Mathematical and scientific inventions have scored the history of mankind just as the great poems of the West and the East have left their indelible mark. These marvels tell our shared story, but they would be nothing without the paper they’re written on. That may seem trite but it’s not. Let me tell you why, with three examples that show how important it is to store information.
The first is the Iliad and the Odyssey. Writing was not widespread in Greece until the sixth century BC, when, fortunately, some unknown bright spark had the idea of setting down in black and white the poems attributed by custom to Homer. Whoever that was deserves a posthumous Nobel Prize.
The second example is less fortunate and concerns the work of one of the fathers of Western thought, Heraclitus. Fragments are all that remains of his On Nature, penned between the sixth and fifth centuries BC. We know that a copy of the book was kept at the library in Constantinople, but it went up in flames during one of the Crusaders’ futile slaughters in the Byzantine capital.

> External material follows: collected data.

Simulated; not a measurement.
{"formula": "Hf4AuC2", "space_group": "Cmcm", "property": "electric field gradients and quadrupole couplings", "method": {"name": "r²SCAN", "program": "dft", "known_error": "In our tests on 74 crystals, 83 quadrupole couplings of various elements lay typically 10% from the measured ones, and within 25% four times in five, though small ones can be far off."}, "notes": ["The gradients are for atoms at rest. Vzz is the tensor's principal value of largest size. A coupling is the size of eQVzz/h, for the isotope's tabulated quadrupole moment Q (Stone, IAEA, INDC(NDS)-0833, 2021). A site's number counts its element's sites in the structure's order. The gradients are calculated with harder PAW data than usual, which can change the gradients at elements other than Au by about a tenth.", "Spin–orbit coupling is left out, which can move the gradients at and beside Hf and Au. In our tests it moved some heavy elements' by next to nothing, and Bi's in Bi₂Se₃ by over half."], "caution": "Some of these results are doubtful; see the notes after them.", "values": {"sites": {"Hf1": {"Vzz_1e21_V_per_m2": 24.2, "asymmetry": 0.18, "isotope": "177Hf", "quadrupole_coupling_size_MHz": 1970, "highest_NQR_line_MHz": 421}, "Hf2": {"Vzz_1e21_V_per_m2": 10.7, "asymmetry": 0.45, "isotope": "177Hf", "quadrupole_coupling_size_MHz": 876, "highest_NQR_line_MHz": 184}, "Hf3": {"Vzz_1e21_V_per_m2": -6.08, "asymmetry": 0.99, "isotope": "177Hf", "quadrupole_coupling_size_MHz": 496, "highest_NQR_line_MHz": 95.0}, "C": {"Vzz_1e21_V_per_m2": -0.16, "asymmetry": 0.59}}}, "structure": {"cell": {"a": 3.358, "b": 11.298, "c": 11.875}, "sites": [["Hf", "4a", 0, 0, 0], ["Hf", "4c", 0, 0.4203, 0.25], ["Hf", "8f", 0, 0.2619, 0.6066], ["Au", "4c", 0, 0.1096, 0.25], ["C", "8f", 0, 0.3643, 0.058]], "relaxed_in": "r²SCAN", "starting_structure": "a calculated one from the Alexandria database"}, "ground_state": {"method": "r²SCAN", "program": "dft", "energy_above_hull_meV_per_atom": 41, "magnetic_order": "none"}, "notes_on_the_results": {"notes": ["By Löwdin's projections, Au's d orbitals hold 9.41 electrons, and dxy + dx²−y² − (dxz + dyz)/2 − dz² is −0.02, with z along the axis of Vzz. These counts move charge from anions to cations, so they compare only between sites with like neighbours, and to about 0.03 electron. A positive imbalance makes Vzz more positive, but uneven p orbitals, which aren't counted, often outweigh it.", "At Hf1, Hf2, Hf3 and C, a coarser mesh of k-points may change the gradient by up to a quarter, or by 0.04 × 10²¹ V/m² where it is small.", "Where the asymmetry is near 1, Vzz's sign and axis say little."]}, "run_times": {"this_property": ["r²SCAN single point with electric field gradients, 2 runs (14 atoms, 800 eV cutoff): 40 s (450 k-points) and 2.6 min (882 k-points) on 16 vCPUs (Intel Xeon).", "r²SCAN single point (14 atoms, 450 k-points): 31 s on 16 vCPUs (Intel Xeon).", "Together these used 61 vCPU-minutes."]}}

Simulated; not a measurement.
{"formula": "Ge5Te6", "space_group": "R-3m", "property": "band gap", "method": {"name": "HSE06, without phonons or spin–orbit coupling", "program": "dft", "known_error": "In our tests HSE06 closed several narrow gaps, of up to 0.3 eV, and an optical one of 0.75 eV. A zero can also be false where the real crystal has a lower symmetry."}, "notes": ["The calculation keeps the crystal's symmetry, so it could miss a gap that needs orbitals or charges to order, or atoms to pair."], "structure": {"cell": {"a": 4.071, "c": 62.093}, "sites": [["Ge", "3a", 0, 0, 0], ["Ge", "6c", 0, 0, 0.2754], ["Ge", "6c", 0, 0, 0.451], ["Te", "6c", 0, 0, 0.0833], ["Te", "6c", 0, 0, 0.1918], ["Te", "6c", 0, 0, 0.3609]], "relaxed_in": "r²SCAN+rVV10", "starting_structure": "a calculated one, made by putting other elements into a structure from the Materials Project or the Crystallography Open Database and relaxing it with the learned potential PET-OMat"}, "values": {"band_gap_eV": 0.0, "band_gap_with_spin_orbit_eV": null}, "ground_state": {"method": "r²SCAN+rVV10", "program": "dft", "energy_above_hull_meV_per_atom": 24, "band_gap_eV": 0.0, "band_gap_with_spin_orbit_eV": 0.0, "magnetic_order": "none"}, "notes_on_the_results": {"notes": ["HSE06 with spin–orbit coupling wasn't run, since so plain a metal would have no gap with it either."]}, "run_times": {"this_property": ["HSE06 single point with band energies (11 atoms, 49 k-points, bands at 8 k-points): 2.3 min on 16 vCPUs (AMD EPYC)."]}}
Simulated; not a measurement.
{"formula": "SnTe", "space_group": "Pnma", "property": "Bader charges", "method": {"name": "r²SCAN+rVV10, with Bader's analysis of the density", "program": "our DFT code", "known_error": "In our tests on over 100 crystals, our DFT code's and VASP's mean charges of an element differed by 0.01 e in the median, and by about 0.3 e at most, in perchlorates, where our DFT code's match a calculation with all the electrons."}, "notes": ["A Bader charge is not an oxidation state: in a salt it's usually smaller, and in an alloy it also counts how the atoms share the space.", "Our own script averages the atoms' charges, and gives any maximum of the density on a bond between two like atoms of a non-metal or metalloid to those atoms.", "The values leave out spin–orbit coupling."], "caution": "The crystal's structure or ground state is in some doubt; see the notes after the results.", "values": {"mean_charges_e": {"Sn": 0.65, "Te": -0.65}, "mean_basin_volumes_Å3": {"Sn": 26.8, "Te": 37.6}}, "structure": {"cell": {"a": 12.255, "b": 4.429, "c": 4.748}, "sites": [["Sn", "4c", 0.12, 0.25, 0.0922], ["Te", "4c", 0.358, 0.25, 0.0112]], "relaxed_in": "r²SCAN+rVV10", "starting_structure": "a calculated one from the Open Quantum Materials Database"}, "ground_state": {"method": "r²SCAN+rVV10", "program": "our DFT code", "energy_above_hull_meV_per_atom": 13, "magnetic_order": "none"}, "notes_on_the_results": {"notes": ["The remaining notes are on the crystal's structure and ground state.", "The crystal lies 13 meV per atom above another structure of this formula, a measured one (COD 4031692) in space group Fm-3m.", "In r²SCAN+rVV10, a gap as narrow as this crystal's is often half the real one, or less."]}, "run_times": {"this_property": ["Our DFT code, r²SCAN+rVV10 single point with Bader charges (8 atoms, 168 k-points): 11 s on 4 vCPUs (AMD EPYC)."]}}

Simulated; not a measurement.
{"formula": "HfN", "space_group": "Fm-3m", "property": "pair of antisites", "of": {"defect": "Hf and N on each other's sites", "charge": 0}, "method": {"name": "r²SCAN supercell, relaxed in a fixed cell", "program": "dft", "known_error": "It wasn't checked against measurement; in seven tests a larger cell changed it by up to 0.34 eV, and may change it by more where the two atoms aren't neighbours or leave their sites."}, "notes": ["DFT relaxed at least one pair, and any others may have been relaxed only by a learned potential (PET-OMat).", "The values leave out spin–orbit coupling.", "The remaining notes are on the crystal's structure and ground state.", "A real form can lie above another if it is made at high pressure or temperature. DFT can also misrank two forms, as r²SCAN puts rutile above anatase, and hcp Co above bcc."], "caution": "Some of these results are doubtful; see the notes after them.", "structure": {"cell": {"a": 4.525}, "sites": [["Hf", "4a", 0, 0, 0], ["N", "4b", 0.5, 0.5, 0.5]], "relaxed_in": "r²SCAN", "starting_structure": "a measured one from the Crystallography Open Database"}, "values": {"energy_to_exchange_two_nearby_atoms_eV": null}, "ground_state": {"method": "r²SCAN", "program": "dft", "energy_above_hull_meV_per_atom": 39, "magnetic_order": "none"}, "notes_on_the_results": {"notes": ["Its energy isn't settled. No pair that was calculated stays exchanged: on relaxing, an atom goes back to its own site.", "The remaining notes are on the crystal's structure and ground state.", "The crystal lies 39 meV per atom above another structure of this formula, one from OQMD in space group P6_3/mmc."]}, "run_times": {"this_property": ["The learned potential PET-OMat, relaxations of a supercell with an antisite pair, 2 runs (54 atoms, 1 defect position): 19 to 22 s each on 16 vCPUs (Intel Xeon).", "r²SCAN relaxation in a fixed cell, 2 runs (54 atoms, 3×3×3 k-mesh): 7.2 min (18 steps) and 20 min (25 steps) on 16 vCPUs.", "r²SCAN single point, 2 runs (2 atoms): 1 s (9×9×9 k-mesh) and 2 s (18×18×18 k-mesh) on 4 vCPUs (AMD EPYC).", "Together these used 7.5 vCPU-hours.", "Its runs, timed or not, include those on the perfect crystal."]}}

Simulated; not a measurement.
{"formula": "CsMgMnCl6", "space_group": "C2", "property": "magnetic ground state among collinear orders", "method": {"name": "r²SCAN+U+rVV10 (U = 1.7 eV on Mn)", "program": "dft", "known_error": "On oxides and halides with a U in our tests, it told rightly whether a magnet has a net moment or is an antiferromagnet in 158 of 184, missed measured ordered moments by 0.3 μB on average, and gave an order to 10 of 11 that really have none. Its competing phases and elements may have used any of our builds. Put on one zero, their energies agreed within 0.13 meV per atom in nine of ten, but about one magnetic run in fifty ended in another state."}, "notes": ["The moments are spins alone, and a site's is that within a sphere whose radius is about 0.4 of its atom's shortest bond.", "A label such as Cl1 counts that element's sites, in the structure's order.", "In our tests on five chlorides and bromides, the gap in r²SCAN with a U was up to 1.5 eV too narrow."], "caution": "Some of these results are doubtful; see the notes after them.", "structure": {"cell": {"a": 6.513, "b": 10.634, "c": 7.801, "beta": 92.74}, "sites": [["Cs", "2a", 0, 0, 0], ["Mg", "2b", 0, 0.668, 0.5], ["Mn", "2b", 0, 0.3226, 0.5], ["Cl", "4c", 0.1339, 0.4814, 0.6741], ["Cl", "4c", 0.1773, 0.1734, 0.6675], ["Cl", "4c", 0.1901, 0.8054, 0.6963]], "relaxed_in": "r²SCAN+U+rVV10 (U = 1.7 eV on Mn)", "starting_structure": "a calculated one from the Alexandria database"}, "values": {"magnetic_order": "ferromagnetic", "kind_of_order_is_decided_in_this_method": false, "net_moment_μB_per_formula_unit": 4.0, "magnetisation_T": 0.17, "site_moments_μB": {"Mn": 3.78, "Cl1": -0.05, "Cl2": -0.04, "Cl3": 0.04}, "list_of_orders": [{"order": "parallel spins", "energy_meV_per_magnetic_atom": 0}, {"order": "spins opposed in none of the Mn–Mn pairs at 6.23 Å and all at 7.80 Å", "energy_meV_per_magnetic_atom": 0.1}, {"order": "spins opposed in half of the Mn–Mn pairs at 6.23 Å and all at 7.80 Å", "energy_meV_per_magnetic_atom": 0.9}, {"order": "spins opposed in half of the Mn–Mn pairs at 6.23 Å and none at 7.80 Å", "energy_meV_per_magnetic_atom": 0.9}, {"order": "spins opposed in all of the Mn–Mn pairs at 6.23 Å and all at 7.80 Å", "energy_meV_per_magnetic_atom": 1.8}]}, "ground_state": {"method": "r²SCAN+U+rVV10", "program": "dft", "energy_above_hull_meV_per_atom": 52}, "notes_on_the_results": {"notes": ["By their coarse meshes of k-points, the list's energies can be several meV off.", "The magnetic order is undecided, since the lowest states are too close to rank with confidence. One of them has opposed spins and no net moment, and the values are for another.", "This is the lowest state found from six collinear starts. The list's distances and energies, per Mn, are from rougher runs with fewer k-points, on the structure relaxed from parallel spins. With the full k-points, and relaxed only where that promised a gain, the best other state lies 0.1 meV per Mn higher. In the rougher runs, an opposed order at +0.9 meV per Mn has a gap in r²SCAN+U+rVV10 that is 0.08 eV wider than parallel spins'. The list leaves out further states, from +1.9 up.", "The electrons with a U may settle in several states, and this is the lowest that a search found in this cell."]}}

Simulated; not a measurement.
{"formula": "C6H6O5S", "space_group": "P2_1/c", "property": "effective masses", "method": {"name": "r²SCAN+rVV10 without spin–orbit coupling or phonons, as the bare bands' conductivity masses, averaged over each edge's carriers at 300 K", "program": "The DFT code and BoltzTraP2 26.3.1"}, "notes": ["A carrier's mass is the harmonic mean over directions.", "The distance to the next band is the least at one k-point, among the states within 0.1 eV of the edge.", "Coordinates of k are in the reciprocal axes of the conventional cell.", "The remaining notes are on the crystal's structure and ground state.", "In a crystal of molecules, the gap in r²SCAN+rVV10 was typically 35 to 45% narrower than by G₀W₀ in our tests."], "values": {"electron_mass_mₑ": 5.4, "electron_masses_by_direction_mₑ": {"normal to the ab plane": 2.1, "along a": 20, "along b": 43}, "electron_density_of_states_mass_mₑ": 7.3, "effective_density_of_conduction_states_at_300_K_per_cm3": 4.9e+20, "conduction_bottom_at": "zone-boundary point k = (0.5, 0, 0)", "distance_to_the_next_conduction_band_eV": 0.0, "hole_mass_mₑ": 5.8, "hole_masses_by_direction_mₑ": {"along b": 4.2, "at 10° from c": 4.9, "at 10° from the normal to the bc plane": 14}, "hole_density_of_states_mass_mₑ": 5.3, "effective_density_of_valence_states_at_300_K_per_cm3": 3e+20, "valence_top_at": "Γ", "distance_to_the_next_valence_band_eV": 0.0}, "structure": {"cell": {"a": 5.626, "b": 17.635, "c": 9.3, "beta": 126.53}, "sites": [["C", "4e", 0.0266, 0.0278, 0.2733], ["C", "4e", 0.2073, 0.0072, 0.7231], ["C", "4e", 0.2622, 0.0812, 0.7521], ["C", "4e", 0.2752, 0.1402, 0.0155], ["C", "4e", 0.397, 0.6953, 0.188], ["C", "4e", 0.4377, 0.199, 0.1167], ["H", "4e", 0.1008, 0.7434, -0.0308], ["H", "4e", 0.2717, 0.1149, 0.3471], ["H", "4e", 0.2501, 0.0875, 0.0658], ["H", "4e", 0.3292, 0.5278, 0.1916], ["H", "4e", 0.4287, 0.1101, 0.7479], ["H", "4e", 0.4483, 0.2509, 0.0581], ["O", "4e", 0.0987, 0.0969, 0.3425], ["O", "4e", 0.115, 0.2224, 0.7353], ["O", "4e", 0.1417, 0.5048, 0.7129], ["O", "4e", 0.2222, 0.7534, 0.1028], ["O", "4e", 0.4165, 0.6424, 0.1087], ["S", "4e", 0.0485, 0.1466, 0.7797]], "relaxed_in": "r²SCAN+rVV10", "starting_structure": "a measured one from the Crystallography Open Database"}, "ground_state": {"method": "r²SCAN+rVV10", "program": "dft", "energy_above_hull_meV_per_atom": 269, "magnetic_order": "none"}, "notes_on_the_results": {"notes": ["The remaining notes are on the crystal's structure and ground state.", "Its volume ends 6% smaller than in the measured structure from which it began. The calculation leaves out thermal and zero-point expansion."], "on_the_method": {"known_error": "We have no test on crystals of molecules or on bands as narrow as its electrons' and holes', whose masses depend strongly on the functional, and whose real carriers often hop as small polarons."}}, "run_times": {"this_property": ["r²SCAN+rVV10 single point with band energies, 6 runs (72 atoms, 12 k-points): from 42 s (bands at 29 k-points) to 2.6 min (bands at 320 k-points) on 16 vCPUs (Intel Xeon), summing to 8.5 min.", "BoltzTraP2, band interpolation and Boltzmann transport (72 atoms, 8 bands, 423 irreducible k-points): 8 s on 4 vCPUs (Intel Xeon).", "Together these used 2.3 vCPU-hours."]}}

The third example was lucky, however – very lucky. Archimedes is well known for coming out with some good ideas. The Arabs of the early Middle Ages credited him with an integral calculation method almost two thousand years before the first coherent definition of an integral of a mathematical function, in the second half of the 17th century. Archimedes wrote down his calculation system, along with others, in a weighty scroll that ended up in Constantinople, then Jerusalem, where it was washed and reused by a copyist for a prayer book. That might have been the end of Archimedes’ integral calculation, had it not been for a Greek scholar in the late 19th century who made out the earlier text written backwards underneath the prayers. Just a century later, in 2008, Stanford University’s laboratories finished the painstaking work of drawing out everything the old mathematical genius had written.